The report added that there are investors willing to build up oil processing and petrochemical companies in the Krai.
It said that the agreement was reached on the construction of an oil filling port in the final point of the Eastern Siberia - Pacific Ocean oil pipeline and the construction of the gas pipeline is to be completed by 2012.
Gazprom invests USD 1.2 billion in Yuzhno-Russkoye giant gas field
RIA Novosti reported that Russian energy giant Gazprom has invested EUR 0.85 billion in the development of northwest Siberia's Yuzhno-Russkoye oil and gas deposit. Mr Alexander Medvedev deputy chairman of the Gazprom management committee said total investment in the deposit, which went into operation recently and would total EUR 2 billion.
The deposit launch ceremony was attended by First Deputy Chairman of the Russian Government and Chairman of the Gazprom Board of Directors Dmitry Medvedev, Chairman of the Gazprom Management Committee Alexei Miller and German Foreign Minister Frank-Walter Steinmeier.
The deposit, for which Gazprom subsidiary Severneftegazprom holds a license, has 805 billion cubic meters of proven gas reserves, and 5.7 million tonnes (42 million barrels) of proven oil reserves.
The Yuzhno-Russkoye deposit is expected to produce 1.4 billion cubic meters of gas in the fourth quarter of 2007 and reach its design capacity of 25 billion cubic meters per year in 2009.

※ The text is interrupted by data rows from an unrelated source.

Compound & Symmetry & Theory & Result & observed \\
\hline
orthorhombic TiFeBiBaO$_{6}$ & No. 26 & r2SCAN+U & shear modulus 54 GPa; elastic modulus 137 GPa & - \\
Tl2MgNiAl14F48 & R3m & r2SCAN meta-GGA & mean atomic volume 14.0 Å3/atom & - \\
rhombohedral GaBiO$_{3}$(10$\bar{1}$4) surface & No. 161 & r2SCAN meta-GGA & E$_{surf}$ 0.99 J/m2 & - \\
trigonal SnSb$_{2}$ & No. 164 & GGA-PBEsol & mean atomic volume 28.3 Å3/atom & - \\
tetragonal AlInY$_{4}$Si$_{4}$(201) surface & No. 83 & r2SCAN meta-GGA & work function φ 3.79 eV & - \\
orthorhombic InNb$_{5}$TaSb & No. 25 & r2SCAN meta-GGA & K$_{0}$ 173 GPa & - \\
hexagonal MoTeSe & No. 186 & HSE06 with spin-orbit coupling & difference between the direct and fundamental band gaps (HSE06+SOC) 0.46 eV; HSE06 energy gap without minus with spin-orbit interaction 0.02 eV & - \\
tetragonal GeSi$_{3}$ & No. 122 & r2SCAN meta-GGA & K$_{0}$ 91 GPa & - \\
tetragonal lithium aluminium oxide & No. 122 & r2SCAN meta-GGA & density 2.72 g/cm3; energy relative to the most stable decomposition products 30 meV per atom; cohesive energy (E$_{coh}$) 5.65 eV atom⁻¹ & LiAlO2 (phase not stated): density = 2.554 g/cm³ \\
monoclinic Y$_{2}$Ba$_{2}$O$_{5}$ & No. 12 & r2SCAN meta-GGA & density 5.66 g/cm3; energy relative to the most stable decomposition products 56 meV per atom; cohesive energy (E$_{coh}$) 6.29 eV atom⁻¹ & - \\
hexagonal Mn$_{2}$SbTe(0001) surface & No. 187 & r2SCAN meta-GGA & work function φ 4.67 eV & - \\
orthorhombic Al$_{7}$Ni$_{6}$MgTb$_{2}$Si$_{2}$ & No. 65 & GGA-PBEsol & formation energy per atom -0.65 eV atom⁻¹ & - \\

Gazprom closed a deal with BASF AG on the German chemical company's participation in the project, and also drew up a list of assets to be swapped with Germany's E.ON to enable it to join the west Siberian gas field project as well. Under an asset swap agreement between Gazprom and Germany's BASF AG, signed earlier this year, the German energy concern bought a 25% minus one ordinary share and one privileged share without a voting right in Severneftegazprom.
Fire traps workers at Ukrainian coal mine
Russia Today reported that a major fire has broken out at a coal mine in the city of Rodinskoe in Ukraine's Donetsk region. According to reports it started Wednesday morning, when more than 850 miners were underground.
An evacuation is now under way. A rescue team is thought to already have been inside the mine.
Ukraine has been hit by a series of mine disasters this year, including a blast at the Zasyadko mine, also in the Donetsk region, which killed at least 100 people.
New Pipe Technologies to build up glass plastic pipe plant
RCC News reported that the Moscow based New Pipe Technologies is to construct a plant making glass plastic polyether pipes of the diameter from 300mm to 2,600 mm. The plant is to make about 180 kilometers of pipes per annum.
The glass plastic pipes' main competitive advantage is that they are made by Techno Bell technology, which is used by many plants in Europe and only by one plant in Russia that is in Sergiev Posad.
The pipes produced by this technology are light and have high corrosive and chemical resistance. As well as high mechanical strength and can be used in household and industrial water supply systems, for repairs of worn pipelines and irrigation installations.